Mifflinburg, PA Fixing 18 Inaccessible Curb Ramps in Phased ADA Push
The small central Pennsylvania borough still has 50 non-compliant ramps total, a legacy of 19th-century streets that predate federal accessibility law by over a century.
Mifflinburg, Pennsylvania is moving to fix 18 curb ramps across the borough that fail federal accessibility standards, the latest step in a slow-moving effort to bring a town built in the 1800s into compliance with a law that has been on the books for 35 years.
The project targets ramps that lack truncated domes, the textured surface patterns that allow visually impaired pedestrians to feel when they're crossing from sidewalk to street. Without them, intersections can be disorienting or dangerous for people with vision loss.
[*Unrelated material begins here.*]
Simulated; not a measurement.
{"formula": "Cu2Ga2Se3S", "space_group": "C2", "property": "point defect", "of": {"defect": "S vacancy"}, "method": {"name": "HSE06 supercell at one k-point, with the atoms held where r²SCAN left them after a search in PBEsol, and corrected for its size", "program": "VASP 6.6.1, with our DFT code for the band gap and the permittivities, and pydefect 0.10.1 for the correction", "known_error": "Seven anion vacancies' levels were 0.5 eV from measured ones on average."}, "notes": ["Charges from +2 to −2 were calculated, in a supercell of 48 atoms whose images lie 10.3 Å apart. There, at one mean-value k-point, away from Γ, VASP relaxed twelve defect structures with PBEsol, and then, with r²SCAN, the best at each charge that the defect held. A relaxation stops, often at its first step in the second functional, once it is predicted to gain under 4 meV more in the first or 8 meV in the second, and that gain is counted. One that runs out of steps may have up to 50 meV left. The size correction (after Kumagai and Oba) uses a static permittivity of 11.0 to 11.8 by axis.", "The remaining notes are on the crystal's structure and ground state.", "r²SCAN puts Cu's and Ag's filled d levels too high, so such a compound's gap is typically 0.6 to 1.1 eV too narrow, and can close."], "caution": "Some of these results are doubtful; see the notes after them.", "values": {"host_band_gap_eV": 1.54, "stable_charges": null, "transition_levels": [{"charges": "0/-1", "above_valence_band_eV": null, "below_conduction_band_eV": null}, {"charges": "-1/-2", "above_valence_band_eV": 1.41, "below_conduction_band_eV": 0.13}]}, "structure": {"cell": {"a": 12.236, "b": 5.542, "c": 5.526, "beta": 116.53}, "sites": [["Cu", "4c", 0.1177, 0, 0.8518], ["Ga", "4c", 0.1232, 0.4804, 0.3787], ["Se", "2a", 0, 0.7396, 0], ["Se", "4c", 0.2502, 0.735, 0.7568], ["S", "2b", 0, 0.2409, 0.5]], "relaxed_in": "r²SCAN", "starting_structure": "a calculated one from the Open Quantum Materials Database"}, "ground_state": {"method": "r²SCAN", "program": "our DFT code", "energy_above_hull_meV_per_atom": 4, "magnetic_order": "none"}, "notes_on_the_results": {"notes": ["VASP then ran HSE06 on three of the defect's structures and on the perfect cell, with the atoms held. Those are the states that were stable in r²SCAN or might become so, and the hybrid hasn't tested any other charge. The valence-band top is the perfect cell's highest level, moved by r²SCAN's step from its k-point to the true top, and the gap of 1.5 eV is HSE06's by our DFT code.", "The study in r²SCAN has these doubts. At a charge of 0 the search missed a lower structure, that of the next charge, so its energy and levels aren't settled. That charge may be the lowest in mid-gap, so the energy there isn't settled. The hybrid ran only on its structures, so a level beside a charge of 0 isn't settled here either.", "As the Fermi level rises through the gap, the defect's charge seems to go from 0 to −1, then −2. (0/−1) isn't settled, and came out 0.98 eV above the valence-band top and 0.56 eV below the conduction-band bottom. (−1/−2) lies 1.41 eV above the valence-band top and 0.13 eV below the conduction-band bottom. No positive state was found to be stable in the gap.", "Counting from the valence-band top, the study from r²SCAN's energies, in the same gap, has (0/−1) at 0.83 eV; (−1/−2) at 1.49 eV. Not all of that study's levels are settled.", "At a charge of 0, its 2 nearest Cu (at first 2.27 Å away) move about 0.05 Å inwards, and its 2 nearest Ga (at first 2.32 Å away) move about 0.55 Å inwards. At a charge of −1, with one unpaired electron and 65% of the atoms' spin on two Ga, two Se and two Cu, its 2 nearest Cu (at first 2.27 Å away) move about 0.75 Å inwards, and its 2 nearest Ga (at first 2.32 Å away) move about 0.45 Å inwards. At a charge of −2, its 2 nearest Cu (at first 2.27 Å away) move about 0.8 Å inwards, and its 2 nearest Ga (at first 2.32 Å away) move about 0.45 Å inwards.", "That near the conduction-band bottom, and at so high a charge, (−1/−2) may not lie in the gap at all, given the error of the correction for the cell's size."]}, "run_times": {"this_property": ["Our DFT code, r²SCAN single point (8 atoms, 60 k-points): 14 s on 4 vCPUs (AMD EPYC).", "Our DFT code, HSE06 single point (8 atoms, 5×5×5 k-mesh): 1.7 min on 16 vCPUs (AMD EPYC).", "Our DFT code, r²SCAN single point with band energies (8 atoms, 135 k-points, bands at 4 k-points): 16 s on 4 vCPUs (AMD EPYC).", "Our DFT code, r²SCAN DFPT Γ-point phonons, permittivity and Born charges with their ground state (8 atoms, 245 k-points, further k-points of its own for the field's response): 2.4 min on 16 vCPUs (AMD EPYC).", "pydefect, finite-size charge corrections, 13 runs: 1 to 4 s each on 4 vCPUs, summing to 27 s.", "Its runs, timed or not, include those on the perfect crystal, and the semilocal search for the defect's structures."]}}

Each of the 18 ramps scheduled for replacement will be rebuilt to current ADA specifications.
The work addresses roughly a third of the problem. Borough officials have identified 50 non-compliant curb ramps remaining in Mifflinburg, a historic downtown borough of about 3,500 people in Union County. The decision to tackle 18 now reflects a reality familiar to small Pennsylvania municipalities: the money available rarely matches the full scope of what needs to be done. Mifflinburg's aging tax base and limited budget mean improvements have to be phased carefully, with each round of funding unlocking another piece of the backlog.
Mifflinburg's ADA compliance gap
Source: NationGraph.
That pattern is playing out across central Pennsylvania. Many boroughs founded in the 18th and 19th centuries built their streets and sidewalks long before anyone imagined federal accessibility requirements. When the Americans with Disabilities Act passed in 1990 and subsequent guidance from the Department of Justice tightened standards over the following decades, small towns were left with a compliance gap they couldn't close quickly. The 2021 Bipartisan Infrastructure Law created new federal funding streams that have helped accelerate the work, and PennDOT has pushed resources toward local governments to address backlogs like Mifflinburg's.
Herbert, Rowland & Grubic, a civil engineering firm with an office in nearby Lewisburg, is overseeing the project. The firm has handled similar ADA ramp projects for other boroughs across the region, a sign of how common this kind of catch-up work has become.
Mifflinburg has faced other infrastructure challenges recently. A separate water main replacement effort ran into contractor interest problems, a recurring difficulty for small boroughs competing for attention from construction firms.
With contractor selection now underway, construction timing will depend on the bids that come in. The 32 non-compliant ramps not addressed in this round will remain a gap until the borough secures additional funding for future phases.